Don’t Water Your Plants Too Much
Don’t defeat the purpose of watering by watering your plants too much. Many people tend to place all their plants on a schedule for watering without giving any thought to each plant’s specific watering requirements. Any plants you grow indoors or outdoors come from a variety of habitats. Therefore, watering should not be done on a prescribed day, at a set time, but should be undertaken when it’s necessary.
Check the Moisture Content of the Soil
Assess the moisture content of the soil of your plants on a regular basis. Check to see whether the soil is moist or dry by placing your index finger approximately an inch into the soil. Don’t wait until the leaves start to wilt to determine if your plants are in need of water. Inspect the soil every few days. If the top inch of the soil is dry, then you’ll need to add water.
Once you’ve determined a plant needs watering, apply the water from the top and allow it to sprinkle down on the soil’s surface. Remove any water that runs out as excess into the plant’s saucer. If you don’t remove the water, especially if the soil is saturated, the air supply to the roots can become cut off, which can cause the roots to die. Likewise, if you allow the soil to become too dry, the soil can form a crust, which can also cut off the air supply to the plant’s roots. The best time to water plants is early morning. Don’t water them in direct sunlight as doing so can scorch the leaves.

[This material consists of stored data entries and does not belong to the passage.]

Computed values

compound, space group, system, functional, remark, result, experimental value
AgMnBr3, C2/m, "neutral Br vacancy (site 2 of 2), 30-atom cell", LDA, "doubtful: the moment doesn't fit the electron count, so bands are partly filled on this k-mesh", net spin magnetisation per cell 29.11 μ_B; maximum site-projected spin moment 4.738 μ_B, -
hexagonal Au3Ag(0001) slab, P63/mmc, 9.6 Å thick layer, PBEsol, -, vacuum work function 5.07 eV, -
LaRuIrAsP, C2221, -, r2SCAN+SOC, doubtful: the cell and its end members may not have kept one structure, "energy of mixing ΔE_mix (reference states: LaRuIrAs2 and LaRuIrP2, both in space group I-4m2) -3.270 meV/atom", -
orthorhombic ScInN2, Pmma, "C_N (next to 5 In and 1 Sc), 1-in-16 replacement", PBEsol, -, ΔE_sub 3.22 eV, -
monoclinic Mo2STeSe2, Pm, -, r2SCAN+rVV10, -, ρ_calc 6.535 g cm⁻³; mean distance to the closest neighbouring atom 2.514 angstrom; unit-cell parameter a 6.100 angstrom; lattice parameter b 3.296 angstrom; unit-cell parameter c 6.439 angstrom; β angle of the conventional unit cell 90.12 degrees, -
monoclinic Ga6AsSb5, C2, "neutral F_i, 36-atom supercell, referenced to the pure elements", BEEF-vdW, doubtful: it includes the strain energy of another functional's geometry, ΔEf -2.00 eV, -
tetragonal InBi(101) slab, P4/nmm, 13.8 Å thick layer, HSE12+SOC, doubtful: it includes the strain energy of another functional's geometry, γ_surf 0.31 J/m², -
trigonal LaVN2, P31, "P_N, 1-in-18 replacement", PBEsol, -, ΔE_sub 1.88 eV, -
α-TeO2, P41212, -, B3LYP, -, calculated width of the largest electronic gap close to EF 4.589 eV; calculated E_gap (HOMO-LUMO) 4.589 eV, optical gap 3.75 eV (α)
orthorhombic Ni2VS4, Imma, "Fe_Ni (4-fold site), 1-in-8 replacement", PBEsol, -, unit-cell parameter a 6.458 angstrom; lattice parameter b 6.897 angstrom; unit-cell parameter c 9.396 angstrom; average distance from the impurity site to the 4 nearest atoms 2.104 angstrom; volume change per atom -0.054 %, -
monoclinic Ag4CuAl3, P2/m, -, N12, -, calculated bandgap 0.00 eV, -
tetragonal Ru3IrNiAl5, P4mm, "Cu_Ni, 1-in-4 replacement", optB88-vdW, doubtful: it includes the strain energy of another functional's geometry, ΔE_sub 0.66 eV, -
monoclinic GaNbO4, C2/m, "Sn_Ga, 1-in-6 replacement", SOGGA, -, net spin magnetisation per cell 1 μ_B; maximum site-projected spin moment 0.306 μ_B, -
tetragonal ZrTiAg, I4mm, -, EAM (force field), -, B0 103 GPa, -
Ca2PN3, Cmce, "(001) surface, 5.6 Å film", PBEsol, -, γ_surf 1.23 J/m², -
orthorhombic ZrSnTe4(110) slab, Imma, 14.0 Å thick layer, LDA, -, vacuum work function 5.47 eV, -
cubic AgS2, Pa-3, "neutral V_Ag, 24-atom simulation cell, S-rich chemical potentials", PBEsol, -, ΔEf 0.59 eV, -
hexagonal Mg3PdGa2Al3(10-10) slab, P-62m, 5.9 Å thick layer, r2SCAN, -, vacuum work function 3.98 eV, -
hexagonal V2IrC, P63/mmc, "neutral vanadium antisite on the Ir site, 32-atom supercell, referenced to the pure elements", r2SCAN, -, ΔEf 0.62 eV, -
orthorhombic NaO, Cmce, -, r2SCAN, -, volume 12.7 Å^3/atom, NaO (P-62m): volume 12.48 Å³/atom (diffraction)
tetragonal SrPdAgSi2, I-4m2, -, LDA, -, electronic DOS in a window of about ±0.2 eV centered on the Fermi energy 0.442 states/eV per atom, -
tetragonal BaYSe2F, P4/mmm, "neutral O_i, 30-atom supercell, referenced to the pure elements", LDA, doubtful: it includes the strain energy of another functional's geometry, ΔEf -2.03 eV, -
trigonal KGeO6I(11-20) slab, P312, 7.6 Å thick layer, r2SCAN, -, IP 6.92 eV, -
orthorhombic MgZnSe2, Pmn21, -, r2SCAN+D3(BJ), -, directionally averaged hole effective mass (harmonic mean) 0.415 m_e, -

Check the Water Temperature
Never use cold water when watering plants as this can shock their systems. Maintain the water at room temperature. If you use tap water, allow the water to sit for an hour before watering your plants to permit the chlorine to evaporate.
The naturally occurring salt in tap water can build up on the soil and in the containers of plants. This can present a problem if you notice that your plants are not growing as they should, have droopy or wilted leaves or leaf tips that are brown. Unfortunately, too much salt in the soil from watering can draw water out of the roots of a plant and cause it to die. To stop this from happening, remove any of the white salt residue you see on the soil and pour a large volume of water through the affected dirt. Take the plant from the container, clean the container and repot the plant in new soil. Use distilled water and fertilize your plants less if salt becomes a persistent problem with respect to watering.